“Peter Randall-Page’s response to
Soane’s elegant building, with its implicit tribute to the
Gallery’s Founders, is considered and quietly moving.” Stephen
Deuchar, Art Fund
Dulwich Picture Gallery will begin its 2011
bicentenary celebrations in September this year with the
installation of its first ever acquisition of a piece of
contemporary sculpture: Walking the Dog. The
sculpture by Peter Randall Page, a leading British sculptor is
influenced by Sir John Soane’s ‘running dog’ pattern visible on the
external walls of the Gallery. It will be the first sculpture to be
included in the Gallery’s permanent collection.
Creating the work
Randall-Page spent time at the Gallery, drawing and
taking photographs, getting to know the building and the
surrounding landscape. He was impressed by the simple proportions
of the Gallery, designed by Sir John Soane in 1811, and was
particularly struck by the ‘running dog’ pattern that Soane had
used as a decorative feature on the outside of the Gallery.

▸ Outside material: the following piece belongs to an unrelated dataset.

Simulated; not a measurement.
{"formula": "Rb2ReF6", "space_group": "P-3m1", "property": "electric field gradients and quadrupole couplings", "method": {"name": "r²SCAN", "program": "dft", "known_error": "In our tests on 74 crystals, none a known magnet or with a U, 83 quadrupole couplings lay typically 10% from the measured ones, but small ones can be far off, and in four salts with nearly degenerate d orbitals Fe's Mössbauer splittings were mostly 1.6 to 3 times too large."}, "notes": ["The gradients are for atoms at rest. Vzz is the tensor's principal value of largest size. A coupling is the size of eQVzz/h, for the isotope's tabulated quadrupole moment Q (Stone, IAEA, INDC(NDS)-0833, 2021). The gradients are calculated with harder PAW data than usual, which can change the gradients at elements other than Re by about a tenth.", "Spin–orbit coupling is left out, which can move the gradients at and beside Re. In our tests it moved some heavy elements' by next to nothing, and Bi's in Bi₂Se₃ by over half.", "The gradients are those of the magnetic state, whose order, uneven filling of the orbitals or slight distortion can give a site a gradient or an asymmetry that the structure's symmetry forbids. Where it makes a site's atoms differ, the largest is given. An NQR line leaves out the hyperfine field of that order, which would split it.", "The remaining notes are on the crystal's structure and ground state.", "With spin–orbit coupling a gap in r²SCAN is usually too narrow, so it needn't be nearer the real one than the gap without.", "The magnetic orders were compared without spin–orbit coupling, which is strong on Re, and can change which is lowest.", "r²SCAN can choose the wrong magnetic order, or give one to a crystal that really has none."], "caution": "The crystal's structure or ground state is in some doubt; see the notes after the results.", "structure": {"cell": {"a": 6.024, "c": 4.723}, "sites": [["Rb", "2d", "1/3", "2/3", 0.2935], ["Re", "1a", 0, 0, 0], ["F", "6i", 0.1586, 0.8414, 0.7762]], "relaxed_in": "r²SCAN", "starting_structure": "a calculated one from the Materials Project"}, "values": {"sites": {"Rb": {"Vzz_1e21_V_per_m2": -0.86, "asymmetry": 0.0, "isotope": "87Rb", "quadrupole_coupling_size_MHz": 2.76, "highest_NQR_line_MHz": 1.38}, "Re": {"Vzz_1e21_V_per_m2": 6.67, "asymmetry": 0.0, "Vzz_axis": "along c", "isotope": "187Re", "quadrupole_coupling_size_MHz": 313, "highest_NQR_line_MHz": 93.8}, "F": {"Vzz_1e21_V_per_m2": 10.6, "asymmetry": 0.08}}}, "ground_state": {"method": "r²SCAN", "program": "dft", "energy_above_hull_meV_per_atom": 0, "magnetic_order": "antiferromagnetic"}, "notes_on_the_results": {"notes": ["By Löwdin's projections, Re's d orbitals hold 4.70 electrons, and dxy + dx²−y² − (dxz + dyz)/2 − dz² is −0.06, with z along the axis of Vzz. These counts move charge from anions to cations, so they compare only between sites with like neighbours, and to about 0.03 electron. A positive imbalance makes Vzz more positive, but uneven p orbitals, which aren't counted, often outweigh it.", "The remaining notes are on the crystal's structure and ground state.", "Without a U, the gap in r²SCAN of a compound with moments on an open d shell can be several times too narrow."]}, "run_times": {"this_property": ["r²SCAN single point with electric field gradients (18 atoms, 144 k-points, spin-polarised, 800 eV cutoff): 57 s on 16 vCPUs (Intel Xeon).", "r²SCAN single point (18 atoms, 144 k-points, spin-polarised): 51 s on 16 vCPUs (Intel Xeon).", "Together these used 29 vCPU-minutes."]}}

This pattern related very closely to the naturally occurring
patterns that have always informed his work. Other sculptural
motifs on the Gallery – urns, and sarcophagi - occur in threes. In
creating Walking the Dog Peter Randall-Page chose to echo
these by selecting three boulders.
The sculpture has been presented to the Dulwich
Picture Gallery as a gift by membership charity the Art Fund.
Stephen Deuchar, Director of the Art Fund, said “I can think of no
better way to celebrate the bicentenary of the Dulwich Picture
Gallery - that unique gem in the world of museums - than with the
acquisition of a work by one of the most distinctive sculptors
working in this country today.”
Randall-Page had his first solo exhibition in 1980 at
the Gardner Centre, University of Sussex, and has shown regularly
since then. Many of his works are in public collections, including
the British Museum, the Contemporary Art Society, and the Tate
Gallery.
The Art Fund has previously helped Dulwich
Picture Gallery to buy Ideal View of Dulwich Picture Gallery, 1820
by JM Gandy (1772 – 1843) and Portrait of Jacob de Witt by Gerrit
van Honhorst (1590 – 1656).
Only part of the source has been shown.